For these reasons, an alternate approach was adopted in [37,38,39,40] which bypasses both these problems by expressing the one-loop vacuum energy of a given field in terms of a linear operator acting on the conformal algebra character corresponding to the field. For technical reasons, this was referred to as the Character Integral Representation of the Zeta Function (CIRZ) method. This method completely reproduces the previous results for Vasiliev’s higher spin theory as well as readily extracts the answers for the tensionless string as well as its bosonic cousins, the bulk duals of the free $SU\left(N\right)$-adjoint scalar CFT and free $SU\left(N\right)$ Yang-Mills. In particular, it was found that the one-loop free energies of these bulk dual theories are non-zero, and equal to minus of the one-loop free energy of the corresponding boundary conformal field (scalar, spin-1, etc.). Further, the computations involved undergo simplifications for the maximally supersymmetric case which are seemingly quite miraculous [40].
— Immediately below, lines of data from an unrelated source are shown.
When CaFeP₂Ru (#119) (in the SrRuFeP₂ lattice) is calculated with DFT-LDA, the electronic DOS in a window of about ±0.2 eV centered on the Fermi energy is 0.489 states/eV per atom.

When 1T-chromium disulfide is calculated with rev-vdW-DF2, the electronic DOS in a window of about ±0.2 eV centered on the Fermi energy is 0.675 states/eV per atom, the mean Fermi velocity ⟨vF⟩ is 2.688 10⁵ m/s, the spin polarization ratio near the Fermi energy is 85.61 % and the maximum local spin moment is 2.300 Bohr magnetons.

When CoMnNi₂ (#12) is calculated with DFT (PBEsol), the electronic DOS in a window of about ±0.2 eV centered on the Fermi energy is 1.352 states/eV per atom, the mean Fermi velocity ⟨vF⟩ is 2.334 10⁵ m/s, the spin polarization ratio near the Fermi energy is -1.89 % and the maximum local spin moment is 2.458 Bohr magnetons.

When hcp titanium is calculated with r2SCAN meta-GGA, the electronic DOS in a window of about ±0.2 eV centered on the Fermi energy is 0.938 states/eV per atom and the mean Fermi velocity ⟨vF⟩ is 2.971 10⁵ m/s.

When Au₆LuY (#25) is calculated with optB86b-vdW, the electronic DOS in a window of about ±0.2 eV centered on the Fermi energy is 0.332 states/eV per atom.

When lanthanum ferrite (#167) is calculated with AM05, the electronic DOS in a window of about ±0.2 eV centered on the Fermi energy is 0.562 states/eV per atom, the spin polarization ratio near the Fermi energy is -61.31 % and the maximum local spin moment is 2.650 Bohr magnetons. As measured, LaFeO3 (Pnma) has an ordered moment of 4.65 μB (for Fe, 43 K, neutron powder diffraction).

When CuSn2Bi (P21/m) is calculated with DFT (PBEsol), the electronic DOS in a window of about ±0.2 eV centered on the Fermi energy is 0.504 states/eV per atom.

We ran DFT-LDA on Co₄PtTi (#216) (-1% isotropic strain within the (111) plane) and found that its electronic DOS in a window of about ±0.2 eV centered on the Fermi energy is 1.656 states/eV per atom, its spin polarization ratio near the Fermi energy is -58.13 %, its maximum local spin moment is 1.202 Bohr magnetons, its MCA energy (positive for easy-axis anisotropy) is 0.051 meV per atom, its Ku is 0.726 MJ/m³ and its atomic orbital magnetic moment (most magnetic element) is 0.032 Bohr magnetons.

When CLaRu₂Zn₂ (#123) is calculated with r²SCAN+rVV10, the electronic DOS in a window of about ±0.2 eV centered on the Fermi energy is 0.453 states/eV per atom.

When B₂DyFe₃ (#191) is calculated with HSE06 hybrid DFT (remark: doubtful), the electronic DOS in a window of about ±0.2 eV centered on the Fermi energy is 0.268 states/eV per atom.

We ran HISS on FeNi2Ga (P4/mmm) and found that its electronic DOS in a window of about ±0.2 eV centered on the Fermi energy is 0.208 states/eV per atom, its spin polarization ratio near the Fermi energy is 11.91 % and its maximum local spin moment is 3.241 Bohr magnetons.

We ran vdW-DF2 on MoRuCo (P63/mmc) and found that its electronic DOS in a window of about ±0.2 eV centered on the Fermi energy is 0.834 states/eV per atom.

In this paper we shall discuss the extension of these results to the free CFTs in the adjoint representation of $SO\left(N\right)$ and $Sp\left(N\right)$, as well as the bi-fundamental and the bi-vector representation of $U\left(N\right)\times U\left(M\right)$ and $O\left(N\right)\times O\left(M\right)$, respectively. We concentrate our consideration on the AdS${}_5$/CFT${}_4$ dualities, but all our analysis can be generalized to any even d in a straightforward manner and to odd d with a bit more effort (see [37] for AdS${}_4$/CFT${}_3$ case, and [33] for a generalization to arbitrary dimensions.). Another aim of the current paper is to provide a concise summary of the series of our recent works [37,38,39] and to append more details on the relevant technicalities such as the spectral analysis of AdS space and the operator counting problem.

Organization of Paper

A brief overview of this paper is as follows. In Section 2 and Section 3 we shall review the formalism for one-loop computations in AdS${}_5$, recollecting the essential results for computing the Casimir Energy and vacuum energy at one-loop. Section 4 provides a few more details about the duality between the tensionless string and free matrix models, focusing strongly on a pedagogical treatment of Polya counting, an essential tool for many of the computations presented here. Section 5 then presents the applications of this formalism to adjoint $Sp\left(N\right)$ and $SO\left(N\right)$ CFTs, namely free scalar, Yang Mills and $\mathcal{N}=4$ SYM, and bi-fundamental and bi-vector scalar and fermion models. Finally, some more technical details are reviewed in the Appendices. Appendix A contains a review of some facts of harmonic analysis on AdS spaces which are useful to these computations, while Appendix B reviews key features of unitary representations of $so(2,4)$. Finally, Appendix C contains an overview of the applications of the methods of Section 2 and Section 3 to the higher-spin/CFT dualities.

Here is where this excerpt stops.